Java developer in india did a dumb dumb thing and filled up one of the hard drives on his server by not QA testing his code, and flooding out data to the local disk? No problem, they have several other hosts, so instead of flooding operations with requests to login and fix it - they mark it as rebuild via tooling and either reboot it, or wait for the maintenance window to reboot it automatically and it gets rebuilt.

The rolling reboot schedules also ensure that particular sides are patched first. The hosts in DC1 and DC2 - only one side will be patched/updated in a 2 week span by the automation. This means that if there are issues with the patches that impact the users stack, you catch them and either roll the patch back entirely via repo snapshot, or exclude that particular set of hosts from the patch until it's resolved.

This does not only apply package updates in the infrastructure it's being used in. The concept of "update" is also rolling out custom code changes and in-house software deployments, even configuration changes on the host(s) through the configuration management. So on reboot/shutdown, ALL updates are automatically triggered. No unit files, not limitations to what can be executed during the process - so long as it happens within the timeline you've set the max delay inhibit value to.

[-]

faxattack@reddit

Sounds like you have organisational challenges. I have experience with large environments and never needed such a stack of precautions. Anything over OS layer is handled by systemd services. Anything other scenario must be handled by the relevant application team. Idk…

[-]

jonnywhatshisface@reddit (OP)

No - far from it. The life was quite easy. Doesn’t get much easier than scheduled reboots installing patches.

Perhaps not the best thing to make such an assumption. 26 years in tech working in government and financial systems, the smallest infra I’ve touched in the past eleven years is 300k servers. Largest 940k.

When you get to that scale - you either find find a good way to manage the infrastructure or your hire an army of people and burn your opex to hell.

Trust me - that infra operates just fine and has passed every audit.
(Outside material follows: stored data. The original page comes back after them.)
DFT results

| Crystal | Symmetry | Case | Functional | Remark | Result |
|---|---|---|---|---|---|
| Ba3Sn2TiO9 | P4/mmm | -1.6% biaxial strain in the (100) plane | rigid-ion Morse (force field) | - | energy relative to the unstrained cell 6.313 meV/atom; mean in-plane stress, positive in tension -4.776 GPa |
| ZrTiS4 | P-4m2 | at 4 GPa | PET-OMat-S (machine-learned potential) | - | volume 19 Å³ per atom |
| cubic LaSnAlTiO6 | F-43m | - | r2SCAN meta-GGA | doubtful | hole mass (harmonic mean over directions) 0.864 m_e |
| cubic perovskite PbSnO3 | Pm-3m | uniaxial [001] strain of +2%, laterally clamped | vdW-DF-C09 | doubtful | hole mass (harmonic mean over directions) 1.553 m_e |
| LaMnPS | P4/nmm | at 12 GPa | DFT-LDA | - | density of states within about 0.2 eV of the Fermi level 0.636 states/eV per atom; spin polarisation near the Fermi level -3.84 %; largest spin moment on one atom 1.357 μB |
| MnCoPd2 | Pmmm | +2.4% biaxial strain in the (100) plane | DFT (PBEsol) | - | computed band gap 0.0 eV |
| EuOs4Bi12 | Im-3 | - | PBE+U | - | volume 28 Å³ per atom |
| ilmenite-type MnNiO3 | - | biaxial ε_∥ = -0.8%, (11-20) plane | PBE+U | doubtful | hole mass (harmonic mean over directions) 1.384 m_e |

Calculated properties

Formula; Theory; p-type doping limit above the VBM [eV]; n-type doping limit (E_CBM − EF) [eV]
alpha-strontium metatantalate; the study of doping limits (r²SCAN, against HSE06's band edges); 1.56; -0.51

Simulation summary

Nb2V3Fe (R-3m), Fe-site Co, 1 out of 4 by hybrid DFT (HSE06) → density of electronic states g(E) within roughly 0.4 eV on either side of the Fermi level 0.612 states/eV per atom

r2SCAN meta-GGA run on NaCuMgSnSe4 in I-4 finished: lowest zone-center optical phonon frequency (negative if imaginary) = 52.35 cm-1
HSE06 hybrid DFT run on Pb2AlTaO6 in #225, under an applied pressure of 3 GPa finished: mean atomic volume = 11.9 A^3/atom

First-principles data

Within r2SCAN, a neutral Y vacancy (next to 3 As and 3 Te) in Y<sub>8</sub>SbAs<sub>3</sub>Te<sub>4</sub> in R-3m (32-atom simulation cell) is found to have a D(E) averaged from about 0.4 eV below to about 0.4 eV above E<sub>F</sub> of 0.308 states/eV per atom.
Within HSE12s, Sr<sub>2</sub>Au<sub>4</sub>Ge<sub>3</sub>As in P-4m2 is found to have a D(E) averaged from about 0.4 eV below to about 0.4 eV above E<sub>F</sub> of 0.338 states/eV per atom.
Within OFR2, a neutral S-on-Se antisite defect (S_Se) in Ta2ReS5Se in Cm, no. 8 (36-atom cell) is found to have a D(E) averaged from about 0.4 eV below to about 0.4 eV above E<sub>F</sub> of 0.410 states/eV per atom.
Sb-site P (next to 4 Al) in GaAl<sub>4</sub>As<sub>2</sub>Sb<sub>3</sub> in Cm (1-in-18 replacement) was studied in r2SCAN, where its a equals 21.88 Å, its b-axis lattice constant equals 4.206 Å, its length of lattice vector c equals 5.925 Å, its average nearest-neighbor distance at the 4-coordinate dopant site equals 2.424 Å and its relative change in mean atomic volume equals -1.214 %.
The (110) surface of VNi2Zn in P4/mmm (9.0 Å film) was studied in r2SCAN+rVV10, where its calculated energy band gap equals 0.00 eV.
Within r2SCAN, Sc3HfO in Cm is found to have a D(E) averaged from about 0.4 eV below to about 0.4 eV above E<sub>F</sub> of 0.969 states/eV per atom, an arithmetic mean of the Voigt and Reuss shear moduli of 51.76 GPa, an aggregate Young's modulus Y (VRH) of 130.9 GPa, a Voigt-Reuss-Hill Poisson ratio ν<sub>VRH</sub> of 0.265, a longitudinal sound velocity v<sub>l</sub> (polycrystalline) of 5.285 km s⁻¹ and a transverse elastic wave velocity in the polycrystal of 2.991 km s⁻¹.
Within HSE06, a (11-20) thin film of KNaGe<sub>2</sub>As<sub>2</sub> (≈8-Å-thick layer) is found to have an E<sub>vac</sub> − E<sub>VBM</sub> of 3.45 eV.
Within PBEsol+DMFT, Ni<sub>6</sub>In<sub>2</sub>C in P4/mmm is found to have a largest screened d-shell local moment in the paramagnetic phase of 0.158 μB and a largest instantaneous d-shell moment m<sub>inst</sub> of 1.024 μB.
Within r2SCAN, Y<sub>3</sub>CuAg<sub>2</sub> in P4/mmm is found to have a calculated energy band gap of 0.00 eV.
The (111) surface of L12 UPb<sub>3</sub> (10.9-Å-thick slab) was studied in PBEsol (remark: not the ground state; doubtful), where its electron work function equals 3.79 eV.
Within vdW-DF-cx, a neutral Rh vacancy (8-fold site) in Rh<sub>3</sub>CuAl<sub>2</sub> in P4/mmm (24-atom host supercell, chemical potentials taken from the elemental phases) (remark: doubtful: it includes the strain energy of another functional's geometry) is found to have a ΔE<sub>f</sub> of 1.60 eV.
Within r2SCAN, MgCoAs in Pnma is found to have a mean atomic volume of 14.4 Å3/atom.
Calculated properties

r2SCAN predicts that ScW$_{2}$Mn$_{9}$ (#5) has an E$_{f}$ of 0.12 eV per atom.
r2SCAN predicts that Zr2RhPt5 (Pbam) has a DOS at E$_{F}$ of 0.42 per eV per atom.
r²SCAN+rVV10 gives C$_{22}$H$_{22}$CoN$_{4}$O$_{6}$ (#2) an E$_{f}$ of -0.25 eV per atom.
r²SCAN + spin-orbit coupling gives KRhTe2 (R-3m) a valence-band spin splitting of 0.00 meV, a valence-band spin-splitting coefficient α of 0.00 eV Å, a spin splitting of the conduction band of 0.00 meV and a conduction-band spin-splitting coefficient α of 0.00 eV Å.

If you don’t need it? That’s fine, then - it isn’t for you. But don’t say others don’t or wouldn’t have had to write it.

[-]

faxattack@reddit

Whatever, this still doesnt make any sense, just like most ai stuff cobbled together with incrompehensible marketing lingo.

[-]

jonnywhatshisface@reddit (OP)

Sounds like you’re one of the countless people I’ve hired and fired.

[-]

jonnywhatshisface@reddit (OP)

Yah, it’s a bit long.

Check out the site - less words, more to the point.

[-]

faxattack@reddit

Too much distractions on the site, still dont understand your unique problem behind all the solutions.

[-]

AdrianTeri@reddit

Confused. Tool is to inhibit shutdowns & reboots but several things do not add up on this post.

On owners level of physical infra level you surely must have maintenance/repair windows(SLAs) that you send out to clients or customers. You then perform your hardware changes/repairs, updates to hypervisor, firmware for cpu, nics, storage controllers etc

On clients/customers end they perform their migrations or ensure HA is properly functioning in anticipation of this scheduled downtime window.

So who needs this tool to inhibit shutdowns/reboots. Are you(physical infra level) performing operations that could impair performance or outright corrupt data of your customers/clients without warning or giving them notice?

All this sounds like a comms & coordination problem not systems.

[-]

jonnywhatshisface@reddit (OP)

It's quite clear you have never been responsible for a plant of thousands, let alone hundreds of thousands, of machines.

[-]

The_Real_Grand_Nagus@reddit

I don't understand your problem. How does systemd cause more reboots than sysV? None of my RHEL systems reboot themselves unless I schedule them to do so. Why would you allow other entities to schedule reboots, only to have to block them with this other tool?